Most wheat flows through Black Sea ports: Novorossiysk, Tuapse, Azov. Smaller amounts pass through St. Petersburg’s port and the prospects appear promising for shipments to Asia via Vladivostok. Over the year, the number of export companies halved, not owing to shrinking markets but because bigger players receive bigger quotas. This is known as the historical principle of quota distribution: the more you exported in the previous year, the greater your export opportunities next year. Competition is fierce and logistics capacities, primarily elevators at export ports allowing reduced export costs and handling of big volumes, are concentrated in a few big firms. In 2024, 15 Russian export companies accounted for 85% of total exports, making it challenging for smaller and medium-sized players.

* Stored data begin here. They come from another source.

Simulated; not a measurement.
{"formula": "K3TeF", "space_group": "Pm-3m", "property": "relaxed structure and formation energy", "method": {"name": "r²SCAN+rVV10", "program": "dft"}, "notes": ["A learned potential took the relaxation's first steps, and DFT finished it. No distortion of lower symmetry was looked for, except any that an order of spins or orbitals brings, so the crystal may be unstable against one.", "The values with spin–orbit coupling rest on a further run, with no atom moved. All the others leave it out.", "The hull is built from a list of measured and predicted phases of these elements, in the same method. Most of those were relaxed by a learned potential and then loosely by DFT, which in a few left the potential's cell as it was.", "The formation energy is relative to bcc K, trigonal Te and F₂ molecules.", "Our list of phases has no other structure of this formula, so none was compared.", "The gap in r²SCAN+rVV10 is typically 20 to 30% too narrow, by our tests.", "With spin–orbit coupling a gap in r²SCAN+rVV10 is usually too narrow, so it needn't be nearer the real one than the gap without."], "values": {"formation_energy_eV_per_atom": -1.967, "energy_above_hull_meV_per_atom": 0, "cohesive_energy_eV_per_atom": 3.2, "band_gap_eV": 3.17, "gap_is_direct": true, "least_direct_gap_eV": 3.17, "density_g_per_cm3": 3.09, "volume_Å3_per_atom": 28.32, "magnetic_order": "none", "formation_energy_with_spin_orbit_eV_per_atom": -1.963, "band_gap_with_spin_orbit_eV": 2.95, "least_direct_gap_with_spin_orbit_eV": 2.95, "dimensions_of_bonding": 3, "is_polar": false, "nearest_neighbours_Å": {"K–F": 2.61, "K–Te": 3.69}, "neighbours": {"K": "2 F at 2.61 Å (180° apart), 8 K at 3.69 Å and 4 Te at 3.69 Å [KF₂Te₄ octahedron]", "Te": "12 K at 3.69 Å", "F": "6 K at 2.61 Å"}, "lowest_mixture_of_other_formulas": [{"formula": "K2Te", "space_group": "Fm-3m", "share_of_atoms": 0.6, "formation_energy_eV_per_atom": -1.205, "structure_is_from": "the Materials Project"}, {"formula": "KF", "space_group": "Fm-3m", "share_of_atoms": 0.4, "formation_energy_eV_per_atom": -2.967, "structure_is_from": "the Materials Project"}], "energy_above_that_mixture_meV_per_atom": -57}, "structure": {"cell": {"a": 5.212}, "sites": [["K", "3c", 0, 0.5, 0.5], ["Te", "1a", 0, 0, 0], ["F", "1b", 0.5, 0.5, 0.5]], "relaxed_in": "r²SCAN+rVV10", "before_relaxation": {"source": "a calculated one from the Open Quantum Materials Database", "space_group": "Pm-3m", "cell": {"a": 5.254}, "sites": [["K", "3c", 0, 0.5, 0.5], ["Te", "1a", 0, 0, 0], ["F", "1b", 0.5, 0.5, 0.5]]}}, "notes_on_the_results": {"notes": ["The relaxed crystal is itself among the listed phases, one from OQMD.", "No moments survive from a start with parallel spins.", "The band gap is direct, at Γ."], "on_the_method": {"known_error": "On compounds with a large volume per atom in our tests, it missed measured formation enthalpies by 0.06 eV per atom and volumes by 1.7% on average. Its competing phases and elements may have used any of our builds. Put on one zero, their energies agreed within 0.13 meV per atom in nine of ten, but about one magnetic run in fifty ended in another state."}}, "run_times": {"relaxation_and_ground_state": ["The learned potential PET-MAD, first guess at the structure, which DFT may not use (5 atoms): 8 s on 4 vCPUs (AMD EPYC).", "r²SCAN+rVV10 single point, 3 runs (5 atoms): from 2 s (54 k-points) to 3 s (256 k-points) on 4 vCPUs (AMD EPYC), summing to 8 s.", "r²SCAN+rVV10 relaxation (5 atoms, 54 k-points, 4 steps): 4 s on 4 vCPUs (AMD EPYC).", "r²SCAN+rVV10 single point with band energies, 2 runs (5 atoms, 54 k-points): 3 s (bands at 2 k-points) and 4 s (bands at 36 k-points) on 4 vCPUs (AMD EPYC).", "r²SCAN+rVV10+SOC single point with band energies (5 atoms, 54 k-points, bands at 7 k-points): 4 s on 4 vCPUs (AMD EPYC).", "r²SCAN+rVV10+SOC single point with band energies (5 atoms, 54 k-points, with a search for the band edges over many further k-points): 5 s on 16 vCPUs (AMD EPYC).", "Together these used 3.4 vCPU-minutes."]}}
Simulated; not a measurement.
{"formula": "C16H13BrO2", "space_group": "Cc", "property": "relaxed structure and formation energy", "method": {"name": "r²SCAN+rVV10", "program": "dft", "known_error": "On molecular and organic crystals with hydrogen in our tests, none with a Hubbard U, it put 14 formation energies 0.1 eV per atom below their measured enthalpies, and made volumes 5% too small, on average. Its competing phases and elements may have used any of our builds. Put on one zero, their energies agreed within 0.13 meV per atom in nine of ten, but about one magnetic run in fifty ended in another state."}, "notes": ["The hull is built from a list of measured and predicted phases of these elements, in the same method. Most of those were relaxed by a learned potential and then loosely by DFT, which in a few left the potential's cell as it was.", "The formation energy leaves out zero-point energy, which matters with so much hydrogen.", "The cohesive energy is relative to free atoms, and not to free molecules.", "An organic compound can lie far above the hull and still keep, since its bonds change only over high barriers.", "The groups are judged by their atoms' distances, and leave out bonds to metals.", "A label such as C1 counts that element's sites, in the structure's order.", "The formation energy is relative to graphite, H₂ molecules, O₂ molecules and solid Br₂.", "Our list of phases has no other structure of this formula, so none was compared."], "caution": "Some of these results are doubtful; see the notes after them.", "structure": {"cell": {"a": 18.171, "b": 8.517, "c": 7.93, "beta": 98.39}, "sites": [["C", "4a", 0, 0.0006, 0], ["C", "4a", 0.0029, 0.2556, 0.145], ["C", "4a", 0.0086, 0.3714, 0.6885], ["C", "4a", 0.0745, 0.0134, 0.9919], ["C", "4a", 0.08, 0.2653, 0.1337], ["C", "4a", 0.115, 0.1472, 0.0596], ["C", "4a", 0.2361, 0.1447, 0.7397], ["C", "4a", 0.2682, 0.2615, 0.657], ["C", "4a", 0.2798, 0.023, 0.8235], ["C", "4a", 0.3393, 0.3615, 0.1428], ["C", "4a", 0.3467, 0.2692, 0.6552], ["C", "4a", 0.3545, 0.0182, 0.818], ["C", "4a", 0.3851, 0.39, 0.5838], ["C", "4a", 0.3897, 0.1378, 0.734], ["C", "4a", 0.4617, 0.3789, 0.5758], ["C", "4a", 0.4662, 0.1282, 0.7252], ["H", "4a", 0.0469, 0.3943, 0.5975], ["H", "4a", 0.0278, 0.2718, 0.7692], ["H", "4a", 0.1026, 0.0794, 0.4324], ["H", "4a", 0.1107, 0.3673, 0.186], ["H", "4a", 0.174, 0.1558, 0.0531], ["H", "4a", 0.1763, 0.1436, 0.7362], ["H", "4a", 0.2531, 0.0682, 0.3884], ["H", "4a", 0.2986, 0.4, 0.2226], ["H", "4a", 0.3198, 0.2561, 0.0724], ["H", "4a", 0.3887, 0.0761, 0.3782], ["H", "4a", 0.3922, 0.3382, 0.2238], ["H", "4a", 0.4534, 0.1523, 0.1187], ["H", "4a", 0.4687, 0.3994, 0.9471], ["O", "4a", 0.0057, 0.4965, 0.3004], ["O", "4a", 0.3498, 0.4776, 0.0174], ["Br", "4a", 0.1992, 0.3987, 0.5252]], "relaxed_in": "r²SCAN+rVV10", "before_relaxation": {"source": "a measured one from the Crystallography Open Database", "space_group": "Cc", "cell": {"a": 18.359, "b": 8.699, "c": 8.321, "beta": 98.2}, "sites": [["C", "4a", 0, 0.01, 0], ["C", "4a", 0.0057, 0.2525, 0.154], ["C", "4a", 0.02, 0.3857, 0.7189], ["C", "4a", 0.073, 0.0194, 0.9945], ["C", "4a", 0.0826, 0.2562, 0.1449], ["C", "4a", 0.115, 0.1424, 0.0674], ["C", "4a", 0.2433, 0.1391, 0.7479], ["C", "4a", 0.2732, 0.2518, 0.6646], ["C", "4a", 0.2884, 0.0251, 0.8312], ["C", "4a", 0.343, 0.3721, 0.1247], ["C", "4a", 0.3511, 0.2624, 0.6615], ["C", "4a", 0.3614, 0.0237, 0.8277], ["C", "4a", 0.3873, 0.3792, 0.5867], ["C", "4a", 0.3955, 0.1403, 0.742], ["C", "4a", 0.4631, 0.373, 0.5803], ["C", "4a", 0.471, 0.1355, 0.735], ["H", "4a", 0.0364, 0.4153, 0.6189], ["H", "4a", 0.0554, 0.3174, 0.7774], ["H", "4a", 0.0959, 0.0569, 0.4415], ["H", "4a", 0.111, 0.3372, 0.1924], ["H", "4a", 0.1653, 0.1461, 0.0628], ["H", "4a", 0.1928, 0.1373, 0.7498], ["H", "4a", 0.2674, 0.0501, 0.3895], ["H", "4a", 0.314, 0.4045, 0.2059], ["H", "4a", 0.3194, 0.2866, 0.0656], ["H", "4a", 0.3901, 0.0538, 0.3814], ["H", "4a", 0.391, 0.3418, 0.1761], ["H", "4a", 0.4734, 0.1656, 0.196], ["H", "4a", 0.4734, 0.4272, 0.9514], ["O", "4a", 0.0123, 0.4798, 0.3155], ["O", "4a", 0.3498, 0.4969, 0.0148], ["Br", "4a", 0.2032, 0.3813, 0.5392]]}}, "values": {"formation_energy_eV_per_atom": -0.082, "energy_above_hull_meV_per_atom": 231, "cohesive_energy_eV_per_atom": 5.11, "band_gap_eV": 1.98, "gap_is_direct": false, "least_direct_gap_eV": 2.01, "density_g_per_cm3": 1.74, "volume_Å3_per_atom": 9.49, "magnetic_order": "none", "covalent_groups_of_non_metals_per_formula_unit": {"C16H13BrO2": 1}, "dimensions_of_bonding": 0, "is_polar": true, "nearest_neighbours_Å": {"C–H": 1.08, "C–O": 1.36, "C–C": 1.37, "C–Br": 1.91}, "neighbours": {"C1, C4, C5, C6, C7, C9 and C12": "1 H at 1.08 to 1.09 Å and 2 C at 1.37 to 1.42 Å (C–C–C 120 to 121°)", "C2, C11, C14 and C15": "3 C at 1.40 to 1.45 Å", "C3 and C10": "3 H at 1.09 Å and 1 O at 1.44 Å", "C8": "2 C at 1.37 and 1.43 Å (122° apart) and 1 Br at 1.91 Å", "C13 and C16": "1 O at 1.36 to 1.37 Å and 2 C at 1.40 to 1.41 Å", "H1, H2, H3, H4, H5, H6, H7, H8, H9, H10, H11, H12 and H13": "1 C at 1.08 to 1.09 Å", "O1 and O2": "2 C at 1.36 to 1.44 Å (114° apart)", "Br": "1 C at 1.91 Å"}, "lowest_mixture_of_other_formulas": [{"formula": "C", "share_of_atoms": 0.438}, {"formula": "CH4", "space_group": "I-43m", "share_of_atoms": 0.312, "formation_energy_eV_per_atom": -0.258, "structure_is_from": "the Materials Project"}, {"formula": "(H3O)Br·2H2O", "space_group": "Cc", "share_of_atoms": 0.172, "formation_energy_eV_per_atom": -0.978, "structure_is_from": "the Materials Project"}, {"formula": "(H3O)Br", "space_group": "R3m", "share_of_atoms": 0.078, "formation_energy_eV_per_atom": -0.827, "structure_is_from": "the Materials Project"}], "energy_above_that_mixture_meV_per_atom": 231}, "measured": ["Measured at an unlisted temperature: a = 18.359 Å, b = 8.699 Å, c = 8.321 Å and β = 98.20° (Seidel et al., New Journal of Chemistry, 2013; COD 7053010). The relaxed volume is 7.7% smaller. In the measured cell, the relaxed fractional coordinates put every atom but H within 0.26 Å of its measured place, and every H within 0.63 Å. A measured place of H is often rough, above all where it was found with X-rays, which hardly see H and put it too near the atom that it is bonded to."], "notes_on_the_results": {"notes": ["DFT reaches this structure both by itself and after a learned potential has taken the relaxation's first steps. No distortion of lower symmetry was looked for, except any that an order of spins or orbitals brings, so the crystal may be unstable against one.", "Its volume ends 8% smaller than in the measured structure from which it began. The calculation leaves out thermal and zero-point expansion.", "The strongest bonds, judged by their lengths, form separate C₁₆H₁₃O₂Br groups, and the shortest contact between those is H–H at 2.17 Å. Between atoms other than H it is C–O at 3.25 Å.", "No moments survive from a start with parallel spins.", "The band gap is indirect, from a point near k = (0.27, 0, 0.39) to the zone-boundary point k = (1, 0, 0). The least direct gap lies at a point near k = (0.67, 0, 0.33). Here k is in the reciprocal axes of the conventional cell.", "In our tests on crystals of molecules, so narrow a gap in r²SCAN+rVV10 was typically 25 to 40% narrower than HSE06's, which may itself be too narrow."]}, "run_times": {"relaxation_and_ground_state": ["The learned potential PET-MAD, first guess at the structure, which DFT may not use (64 atoms): 68 s on 4 vCPUs (AMD EPYC).", "r²SCAN+rVV10 single point, 2 runs (64 atoms, 18 k-points, spin-polarised): 35 to 40 s each on 16 vCPUs (Intel Xeon).", "r²SCAN+rVV10 relaxation, 5 runs (64 atoms): from 13 s (18 k-points, 2 steps) to 70 s (18 k-points, 12 steps) on 16 vCPUs, summing to 3.2 min.", "r²SCAN+rVV10 single point with band energies, 3 runs (64 atoms, 18 k-points): from 16 s (bands at 10 k-points) to 44 s (bands at 58 k-points) on 16 vCPUs (Intel Xeon), summing to 98 s.", "Together these used 1.7 vCPU-hours."]}}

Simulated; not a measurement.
{"formula": "SrHfS3", "space_group": "Pnma", "property": "relaxed structure and formation energy", "method": {"name": "r²SCAN", "program": "dft", "known_error": "On compounds other than oxides and halides in our tests, it missed measured formation enthalpies by 0.06 eV per atom and volumes by 1.6% on average. Its competing phases and elements may have used any of our builds. Put on one zero, their energies agreed within 0.13 meV per atom in nine of ten, but about one magnetic run in fifty ended in another state."}, "notes": ["A learned potential took the relaxation's first steps, and DFT finished it. No distortion of lower symmetry was looked for, except any that an order of spins or orbitals brings, so the crystal may be unstable against one.", "The values with spin–orbit coupling rest on a further run, with no atom moved. All the others leave it out.", "The hull is built from a list of measured and predicted phases of these elements, in the same method. Most of those were relaxed by a learned potential and then loosely by DFT, which in a few left the potential's cell as it was.", "In our tests the cohesive energies of 22 transition metals missed by 0.4 eV per atom on average, and a compound carries its elements' errors in proportion.", "A label such as S1 counts that element's sites, in the structure's order.", "The relaxed crystal is itself among the listed phases, one from the Materials Project.", "The gap in r²SCAN is typically 20 to 30% too narrow, by our tests.", "With spin–orbit coupling a gap in r²SCAN is usually too narrow, so it needn't be nearer the real one than the gap without."], "structure": {"cell": {"a": 7.088, "b": 9.746, "c": 6.741}, "sites": [["Sr", "4c", 0.0768, 0.25, 0.4768], ["Hf", "4a", 0, 0, 0], ["S", "4c", 0.4823, 0.25, 0.5941], ["S", "8d", 0.1981, 0.548, 0.694]], "relaxed_in": "r²SCAN", "before_relaxation": {"source": "a calculated one from the Materials Project", "space_group": "Pnma", "cell": {"a": 7.082, "b": 9.741, "c": 6.73}, "sites": [["Sr", "4c", 0.0771, 0.25, 0.4766], ["Hf", "4a", 0, 0, 0], ["S", "4c", 0.4833, 0.25, 0.5928], ["S", "8d", 0.1984, 0.5473, 0.6942]]}}, "values": {"formation_energy_eV_per_atom": -2.091, "energy_above_hull_meV_per_atom": 7, "cohesive_energy_eV_per_atom": 5.49, "band_gap_eV": 1.82, "gap_is_direct": true, "least_direct_gap_eV": 1.82, "density_g_per_cm3": 5.17, "volume_Å3_per_atom": 23.28, "magnetic_order": "none", "formation_energy_with_spin_orbit_eV_per_atom": -2.089, "band_gap_with_spin_orbit_eV": 1.71, "least_direct_gap_with_spin_orbit_eV": 1.71, "dimensions_of_bonding": 3, "is_polar": false, "nearest_neighbours_Å": {"Hf–S": 2.52, "Sr–S": 2.97}, "neighbours": {"Sr": "8 S at 2.97 to 3.36 Å [1 more S at 3.91 Å]", "Hf": "6 S (2 at 2.52, 2 at 2.54 and 2 at 2.55 Å) [HfS₆ octahedron]", "S1": "2 Hf at 2.52 Å (150° apart) and 2 Sr at 2.97 and 2.98 Å", "S2": "2 Hf at 2.54 and 2.55 Å (148° apart) and 3 Sr (1 at 3.00, 1 at 3.17 and 1 at 3.36 Å)"}, "shortest_distances_of_other_pairs_Å": {"Sr–Hf": 3.87}, "lowest_mixture_of_other_formulas": [{"formula": "Sr2Hf3S8", "space_group": "C2/m", "share_of_atoms": 0.867, "formation_energy_eV_per_atom": -2.017, "structure_is_from": "Alexandria"}, {"formula": "SrS", "space_group": "Fm-3m", "share_of_atoms": 0.133, "formation_energy_eV_per_atom": -2.464, "structure_is_from": "the Materials Project"}], "energy_above_that_mixture_meV_per_atom": -14}, "notes_on_the_results": {"notes": ["Through its 8 S, Sr shares faces with 2 Hf, edges with 4 Sr and 4 Hf, and corners with 6 Sr and 2 Hf. Through its 6 S, Hf shares faces with 2 Sr, edges with 4 Sr, and corners with 2 Sr and 6 Hf (Hf–S–Hf 148 to 150°).", "The formation energy is relative to fcc Sr (ferromagnetic in r²SCAN, unlike the real metal; the moments lower that metal by about 8 meV per Sr atom), hcp Hf and orthorhombic S₈.", "The crystal lies 7 meV per atom above another structure of this formula, one from OQMD in space group Pnma too but with its atoms arranged differently. That structure has a formation energy of −2.097 eV per atom and 22.8 Å³ per atom, and is listed with 20 atoms in its primitive cell. On its own mesh of k-points, that structure's gap is 1.0 eV in r²SCAN.", "No moments survive from a start with parallel spins.", "The band gap is direct, at Γ."]}, "run_times": {"relaxation_and_ground_state": ["r²SCAN single point, 3 runs (20 atoms): from 11 s (18 k-points) to 24 s (90 k-points) on 4 vCPUs (AMD EPYC), summing to 57 s.", "r²SCAN relaxation (20 atoms, 24 k-points, 4 steps): 9 s on 16 vCPUs (AMD EPYC).", "r²SCAN single point with band energies, 2 runs (20 atoms, 24 k-points): 8 s (bands at 25 k-points) and 10 s (bands at 57 k-points) on 16 vCPUs (AMD EPYC).", "r²SCAN single point with band energies, 2 runs (20 atoms, 24 k-points): 14 s (bands at 7 k-points) and 40 s (bands at 10 k-points) on 4 vCPUs (AMD EPYC).", "r²SCAN+SOC single point with band energies, 2 runs (20 atoms, 18 k-points): 15 s (bands at 12 k-points) and 21 s (with a search for the band edges over many further k-points) on 16 vCPUs (AMD EPYC).", "Together these used 24 vCPU-minutes."]}}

Today, Russian wheat is widely utilized in baking, feed, and food industries across the globe. In addition to foodstuffs, Russia is one of the biggest suppliers of feed-grade wheat used to feed cattle, pigs and poultry in China, India and elsewhere. Ethanol, an important component of biofuel, and food additives such as gluten (glutenin), used in bread, pasta, and animal feeds, are produced from Russian wheat. Hard varieties from Siberia are excellent for making pasta. Unlike 120 years ago, its quality is standardized, and the price per tonne is typically USD 5–15 cheaper compared to Western competitors.